Editing an iPhone video using Adobe Premiere Rush

Adobe is a company known for making some of the best video editing apps out there. Adobe Premiere Pro is a pillar in the professional world and a program that filmmakers all over use. Adobe Premiere Rush is the little brother to Premiere Pro. While it doesn’t offer all of the same functionality that Premiere Pro may offer, it’s still an incredibly versatile free video editing app that can be downloaded directly from the app store. 

While it may be free to download, there are a few paid features locked off to those who are subscribed to Adobe’s Creative Cloud. One of these is the ability to export UHD videos.

When you open Adobe Premiere Rush, you’ll be brought to a blank tab with a button that reads "Create New Project”. Clicking on this will let you choose your media as well as let you name your new project. Once you’ve selected the video clips you want to work with, clicking “Create” in the lower right-hand corner will bring you to your timeline.
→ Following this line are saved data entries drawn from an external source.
Si 7.611 2.427 12.011
Si 7.654 7.08 11.965
Si 2.008 0.282 12.14
O 8.175 10.353 12.102
O 1.948 1.922 12.216
O 0.332 11.79 12.376
O 6.404 7.993 12.492
O 1.691 4.578 12.634
Si 1.168 6.129 12.734
O 5.865 11.315 12.727
O 3.962 9.262 12.844
Si 11.415 10.584 12.816
O 7.934 6.037 13.161
O 11.705 6.152 13.329
O 2.766 11.633 13.27
O 10.736 1.84 13.402
O 0.221 9.324 13.364
O 7.128 2.753 13.521
O 1.957 7.18 13.704
O 10.356 11.242 13.873
H 3.422 3.003 13.983
Si 3.367 10.279 13.955
H 5.301 4.633 14.314
Si 1.163 8.459 14.366
Si 5.959 11.264 14.379
Si 10.323 0.716 14.491
H 3.757 5.439 14.615
H 8.031 10.419 14.569
Si 8.243 6.429 14.725
O 8.769 0.971 14.838
Si 11.194 6.599 14.831
O 9.697 7.172 14.75
O 6.242 0.718 14.944
Si 7.391 1.852 14.881
O 2.277 9.503 14.877
O 7.13 10.244 14.865
O 4.572 10.676 14.935
C 3.798 3.299 14.957
C 4.431 4.663 14.979
H 7.018 8.285 15.159
H 4.429 2.52 15.376
O 7.098 7.343 15.373
O 0.145 7.754 15.415
O 8.375 5.065 15.602
O 11.208 0.884 15.825
H 0.03 1.296 15.767
O 11.129 5.301 15.809
H 11.918 4.748 15.903
H 9.284 4.891 15.9
H 4.779 4.936 15.975
H 7.529 3.696 16.079
O 7.227 2.77 16.175
I 2.022 3.184 16.238

A slab (C2H17IO60Si29), relaxed in r2SCAN+rVV10 with the first 34 atoms held:
109
Lattice="12.0481 0 0 -0.1842 12.0409 0 0 0 30" pbc="T T F"
H 6.495 8.504 6
H 1.397 2.37 6.221
H 5.891 4.253 6.189
H 11.44 11.547 6.236
O 0.269 11.59 6.618
O 0.771 2.226 6.933
O 8.161 3.645 7.092
H 10.634 4.226 7.212
Si 6.606 3.958 7.436
Si 6.571 8.685 7.449
Si 0.771 0.764 7.654
O 7.192 10.182 7.744
H 2.94 4.14 7.884
Si 9.444 3.98 8.027
O 5.941 2.668 8.148
O 7.549 7.546 8.092
O 5.076 8.57 8.086
O 2.237 0.405 8.21
O 6.488 5.182 8.481
O 9.145 0.083 8.704
O 11.695 0.874 8.784
O 9.067 5.368 8.81
O 3.884 10.753 8.875
O 9.703 2.679 8.951
Si 7.654 6.183 8.968
Si 7.948 10.878 9
Si 3.326 0.06 9.346
Si 10.2 1.178 9.301
Si 4.285 9.267 9.312
O 8.806 9.659 9.647
O 2.968 8.441 9.835
O 6.863 11.426 10.101
O 5.329 9.28 10.562
O 2.308 11.819 10.685
Si 3.007 4.289 9.329
O 2.995 5.885 9.467
O 4.472 1.163 9.66
Si 5.364 2.516 9.669
O 4.378 3.746 9.989
O 1.795 3.575 10.136
O 7.32 6.42 10.535
Si 2.844 7.022 10.571
O 6.526 2.627 10.81
O 10.352 1.098 10.903
Si 9.196 9.472 11.215
O 1.394 6.815 11.273
O 10.681 9.996 11.501
O 11.729 3.278 11.56
O 4.13 7.025 11.575
Si 1.298 3.307 11.659
O 8.998 7.96 11.717
Si 7.105 11.489 11.705
O 9.041 3.179 11.784
Si 10.452 2.362 11.921
Si 4.958 8.398 11.909
O 7.962 0.861 12.032
Si 7.606 2.434 12.01
Si 7.654 7.08 11.966
Si 2.012 0.281 12.142
O 8.178 10.361 12.105
O 1.956 1.915 12.202
O 0.335 11.782 12.377
O 6.403 7.99 12.493
O 1.711 4.588 12.601
Si 1.171 6.125 12.728
O 5.863 11.319 12.726
O 3.963 9.252 12.847
Si 11.43 10.569 12.812
O 7.94 6.04 13.163
O 11.713 6.137 13.338
O 2.766 11.619 13.267
O 10.722 1.822 13.41
O 0.232 9.306 13.357
O 7.118 2.751 13.521
O 1.966 7.159 13.715
O 10.371 11.211 13.888
Si 3.366 10.272 13.956
Si 1.171 8.443 14.364
Si 5.949 11.268 14.379
Si 10.301 0.69 14.473
H 8.001 10.38 14.465
H 4.166 3.652 14.692
Si 8.251 6.431 14.725
O 8.741 0.928 14.802
Si 11.2 6.585 14.838
O 9.707 7.172 14.752
Si 7.38 1.84 14.872
H 3.211 5.132 14.928
O 2.28 9.489 14.881
O 7.129 10.249 14.855
O 4.57 10.665 14.939
O 6.22 0.72 14.952
H 7.011 8.282 15.147
C 3.61 4.245 15.414
O 7.108 7.346 15.379
O 0.151 7.747 15.418
O 8.382 5.071 15.61
O 11.241 0.937 15.769
I 1.85 3.018 15.822
O 11.122 5.299 15.827
H 11.879 4.69 15.897
H 9.297 4.901 15.898
H 7.572 3.681 16.066
O 7.292 2.75 16.178
H 5.24 5.191 16.394
H 11.211 0.317 16.499
C 4.391 4.554 16.664
H 4.783 3.65 17.128
H 3.785 5.094 17.392

A slab (C2H17IO60Si29), relaxed in r2SCAN+rVV10 with the first 34 atoms held:
109
Lattice="12.0481 0 0 -0.1842 12.0409 0 0 0 30" pbc="T T F"
H 6.495 8.504 6
H 1.397 2.37 6.221
H 5.891 4.253 6.189
H 11.44 11.547 6.236
O 0.269 11.59 6.618
O 0.771 2.226 6.933
O 8.161 3.645 7.092
H 10.634 4.226 7.212
Si 6.606 3.958 7.436
Si 6.571 8.685 7.449
Si 0.771 0.764 7.654
O 7.192 10.182 7.744
H 2.94 4.14 7.884
Si 9.444 3.98 8.027
O 5.941 2.668 8.148
O 7.549 7.546 8.092
O 5.076 8.57 8.086
O 2.237 0.405 8.21
O 6.488 5.182 8.481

Adobe Premiere Rush has a very similar interface to iMovie. Much like iMovie, clicking on a video clip within a timeline will give you options for that clip. Clicking on it again will bring up a small window, giving you options to Split, Duplicate, Delete, and Separate audio.

Splitting the clip will create cuts within the clip itself. This is handy when you want to remove or re-order things. Separating the audio allows you to edit the audio separately from the video, even giving you the option to move it around. Much like iMovie, dragging the highlighted ends of a video clip will allow you to shorten or lengthen that clip.

At the very bottom of the screen is a slew of options for editing. The blue plus button lets you import whatever media you want into the timeline. This includes things like voiceovers, video clips, audio, and even graphics. 

Importing graphics is great because of the number of templates Adobe Premiere Rush has. Titles, transition graphics, and overlays can all be found here.

The bin button beside the blue plus button brings up your project assets, and clicking on the button next to that gives you a more robust multi-layer timeline. This timeline is more in-line with what other, professional video software like Premiere Pro and Final Cut have. 

Finally, the button besides that one gives you the option for changing the aspect ratio of the project.

Next to all of these buttons are similar options to the ones found in iMovie and the default photo video editor. Things such as Graphics, Effects, Color, Speed, Audio, and Transform can all be found here.

Each of these tabs gives much more options than there iMovie counterparts though, making it great for more advanced users.

Exporting your Adobe Premiere Rush video can be done by clicking the export button in the upper right-hand corner. Here, you can adjust some of the quality settings before choosing to export at 1080p or 4k. You can also share directly to social media using the buttons below.

Using Simon Says for editing and captioning iPhone videos

Captions are an important part of any video (especially for social media use). They are especially handy if you have a voiceover or something similar in your video. Simon Says is a wonderful captioning tool, with a wonderful iOS app that allows you to record and transcribe content directly on your iPhone.

With 100 language options, you can view and bookmark transcriptions directly within the app as well as export the transcription to a plethora of different formats. Simon Says does all of the hard work for you, and makes transcription and captioning easier than ever.